The price of a stock option is directly related to the price of the underlying stock. If the price of the stock fluctuates, the option will also change accordingly. Similarly, stock options can have other characteristics too. Stock options come in two types, calls and puts. A call option allows the investor to buy shares at a set price within a predetermined time. On the other hand, a put option allows the investor to sell shares at a predetermined rate within a predetermined time.

Stock options also have a strike price, which is the price at which investors can exercise the stock option. Likewise, stock options also have a premium, which represents the profit for the company selling the option. The premium depends on the price the buyer pays for the option. Usually, it will also depend on the price of the underlying stock in the market.

Stock options also have a grant date, a vesting date and an exercise date. The grant date is the date on which the company grants these options. The vesting date is the date on which the buyer obtains the right to exercise the option. The period between the grant date and the vesting date is known as the vesting period. Lastly, the exercise date is the date on which the buyer exercises the option and buys the underlying shares.

Accounting Treatment

The accounting treatment for stock options depends on the different dates related to them. First of all, when a company grants stock options to investors or employees, it does not require any accounting treatment. That is because, at the grant date, the stock options do not have any effect on the company.

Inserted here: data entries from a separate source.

DFT results

ZnCd3Hg2O6 (Cm, no. 8)
functional: HSE06 hybrid DFT
remark: doubtful: the cell and its end members may not have kept one structure
E_mix (ref. Cd2HgO3 and Zn2HgO3, both R-3m): 20.08 meV atom⁻¹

Within DFT (r2SCAN), LaRhTl (P-62m, hexagonal) is found to have a number of 6s electrons per thallium atom in filled states of 1.3, a band center ε_6s − E_F of occupied Tl states of -6.92 eV, a number of 6p electrons per thallium atom in filled states of 1.8 and a band center ε_6p − E_F of occupied Tl states of -2.18 eV.
C9H5ClFNO2S (P2_1/c, monoclinic) was studied in r2SCAN+rVV10, where its main component V_zz of the EFG tensor at F equals 28.0 ×10²¹ V/m² and its (V_xx − V_yy)/V_zz at the F site equals 0.17.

Compound, Space group, Theory, Result
tetragonal Mg2PdPt, I4/mmm, DFT (r2SCAN), states at Fermi level with spin-orbit coupling 0.23 per eV per atom
orthorhombic Bi2HfF11, Ibam, DFT (r2SCAN), states at Fermi level with spin-orbit coupling 0.22 per eV per atom
orthorhombic BaAgIn2Sn, Imm2, DFT (r2SCAN), states at Fermi level with spin-orbit coupling 0.28 per eV per atom
Nb14PtSn, Cmmm, DFT (r2SCAN), states at Fermi level with spin-orbit coupling 0.91 per eV per atom
monoclinic Hf4ZrGa, C2/m, DFT (r2SCAN), states at Fermi level with spin-orbit coupling 0.87 per eV per atom
cubic TiPtCuZn, F-43m, DFT (r2SCAN), states at Fermi level with spin-orbit coupling 0.69 per eV per atom; cohesive energy with spin-orbit coupling 4.34 eV/atom
monoclinic Tl2InUTe4, P2/m, r2SCAN+rVV10, states at Fermi level with spin-orbit coupling 0.31 per eV per atom
orthorhombic Mg6InSn2, Immm, DFT (r2SCAN), states at Fermi level with spin-orbit coupling 0.43 per eV per atom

Simulation summary

* SnHg$_{2}$Cd$_{3}$Se$_{6}$ [C2]: r2SCAN mean distance between the cadmium site and the 6 closest atoms 2.854 Å
* Cd$_{2}$Bi$_{2}$O$_{7}$ [C2/m]: r2SCAN mean distance between the cadmium site and the 6 closest atoms 2.321 Å
* Sn5CdSe6 [C2/m]: r2SCAN mean distance between the cadmium site and the 6 closest atoms 2.898 Å
* Cd3Sn3S4Se2 [C2/m]: PBEsol mean distance between the cadmium site and the 6 closest atoms 2.772 Å
* BaSr$_{2}$CdTe$_{4}$ [P2/m]: PBEsol mean distance between the cadmium site and the 6 closest atoms 3.179 Å
* PbCd$_{2}$Se$_{2}$Te [P3m1], lattice fixed to that of PbSn$_{2}$Se$_{2}$Te: r2SCAN mean distance between the cadmium site and the 6 closest atoms 3.066 Å
* Cd$_{5}$SnS$_{5}$Se [Pm]: PBEsol mean distance between the cadmium site and the 6 closest atoms 2.727 Å
* SnPbCd$_{6}$Se$_{6}$Te$_{2}$ [Pm]: PBEsol mean distance between the cadmium site and the 6 closest atoms 2.870 Å
* BaCdGeS$_{4}$ [P2$_{1}$/m]: r2SCAN mean distance between the cadmium site and the 6 closest atoms 2.782 Å
* Cd3SeTe2 [C2/c]: r2SCAN mean distance between the cadmium site and the 6 closest atoms 2.999 Å
* CaCdMn8As4 [P2/m]: r2SCAN (remark: doubtful: the cells may be in different spin or electronic states, so their differences needn't come from the stated change) mean distance between the cadmium site and the 6 closest atoms 3.046 Å
* Cd10SSeTe8 [C2/m]: PBEsol mean distance between the cadmium site and the 6 closest atoms 2.954 Å
* PbCd2Se3 [P21/m]: PBEsol mean distance between the cadmium site and the 6 closest atoms 2.876 Å
* Cd2Pb4I11Br [Pm]: rVV10 mean distance between the cadmium site and the 6 closest atoms 3.042 Å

As mentioned above, the period after the grant date but before vesting date is known as the vesting period. The vesting period of a stock option may span over several years. Therefore, at the end of each accounting period, the company must estimate the fair value of the number of equity instruments expected to vest through stock options. Once the company determines the fair value, it can expense it out as follows:

Dr Compensation Expense/Asset

Cr Equity (Stock options)

On the exercise date, when the buyer buys the shares, the company will record the payment as follows.

Dr Cash

Dr Equity (Stock options)

Cr Equity (Share Capital)

Cr Equity (Share premium)

In the above accounting treatment, the company reverses the equity recognized as stock options and recognizes share capital and share premium, if any.

Valuing Stock Options

There are different models for valuing options. The earliest model is called the Black-Scholes option pricing model which provides an analytical, closed-form formula for valuing a European option.

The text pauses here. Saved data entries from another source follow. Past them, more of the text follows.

{"compound": "InGaZnO₄ (amorphous, low density, 4.75 g/cm³)", "system": "O atom (bonded to 2 In, 1 Ga and 1 Zn; 2.65 Å from the defect) at an O vacancy holding two H (charge +2; as one H on metal and a hydroxyl; the missing O was bonded to 1 Ga and 2 Zn; nearest metals Ga at 1.8 Å, Zn at 2.5 Å, Zn at 2.8 Å, In at 3.1 Å and Ga at 3.7 Å)", "method": "LAK on r²SCAN geometries", "remark": "such values missed their lab check; a learned potential made the glass", "quadrupole coupling C_Q of ¹⁷O [MHz]": -2.11}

DFT results

Y2O2Te in I4/mmm by SevenNet-l3i5 (machine-learned potential) => cell volume per atom 20 Å³/atom
Pb2CGe in Cm by SevenNet-l3i5 (machine-learned potential) => cell volume per atom 26 Å³/atom
Ti3NbN4 (titanium niobium nitride) in P4/mmm, -1.2% uniaxial deformation along [110] by GFN1-xTB (tight binding) => cell volume per atom 9 Å³/atom
MnTaN2 (manganese tantalum nitride) in P-6m2 by WC (remark: not the ground state) => net magnetization 0.5 μB/atom
WMoCo6 intermetallic in P-6m2 by GGA-PBEsol => electronic DOS in a window of about ±0.2 eV centered on the Fermi energy 0.780 states/eV per atom, spin polarization around the Fermi energy -3.85 %, largest local magnetic moment (spin contribution) 0.323 μB
K2SnCl6 (potassium tin chloride) in Fm-3m by MACE-MPA-0+D3(BJ) (machine-learned potential) => cell volume per atom 27 Å³/atom [observed: volume 27.45 Å³/atom (diffraction)]
LuCo3B2 (lutetium cobalt boride) in P6/mmm, at the lattice parameters of LuOs3B2 by GGA-PBEsol => net magnetization 0.1 μB/atom
Ge3SiO8 in R-3, ε_biax = -1% in the (10-10) plane by HSE06@PBE => calculated E_g^dir 3.668 eV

Computed values

- CuAu-ordered Ga2PAs, biaxially strained by -1% in the (001) plane: HSE06@PBE calculated direct band gap 1.983 eV [experimental value: GaP0.5As0.5 (alloy, F-43m): smallest direct gap 2.04 eV (polycrystal, 1e+17 carriers per cm³, 300 K, electroreflectance)]
- Ga2Al3InN6 [P1]: r²SCAN calculated direct band gap 2.667 eV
With r2SCAN+rVV10, we obtain for MoF6/hydroxylated anatase TiO2(001), terminal OH density 4.7 nm⁻² (coverage 0.78 per nm², intact) (remark: the real surface's reconstruction is left out; at best metastable, as a reacted form is lower in r2SCAN+rVV10) a surface deformation energy of 2.07 eV, a ΔE_def of the adsorbate of 2.79 eV, an adsorbate-slab interaction energy, excluding deformation energies of -6.18 eV and a nonlocal correlation contribution to the adsorption energy (dispersion) of -0.47 eV.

Binomial option model is used to value American style options. The model relies on the assumption that for the next time period, a stock can move up, or down with certain probabilities. The major advantage of the binomial model is that it’s relatively simple.

An option can also be valued using Monte Carlo simulation. The simulation is carried out until the options’ maturity. We then apply the terminal payoff functions and calculate the mean values of all the payoffs. Finally, we discount the mean values to the present and thus obtain the option value.


A stock option is an instrument that a company offers to its investors, which gives them the right to buy or sell the stocks of the company at a set price within a specific period of time. The company may also offer stock options to its employees. The accounting treatment of stock options depends on the vesting period and exercise date of the option.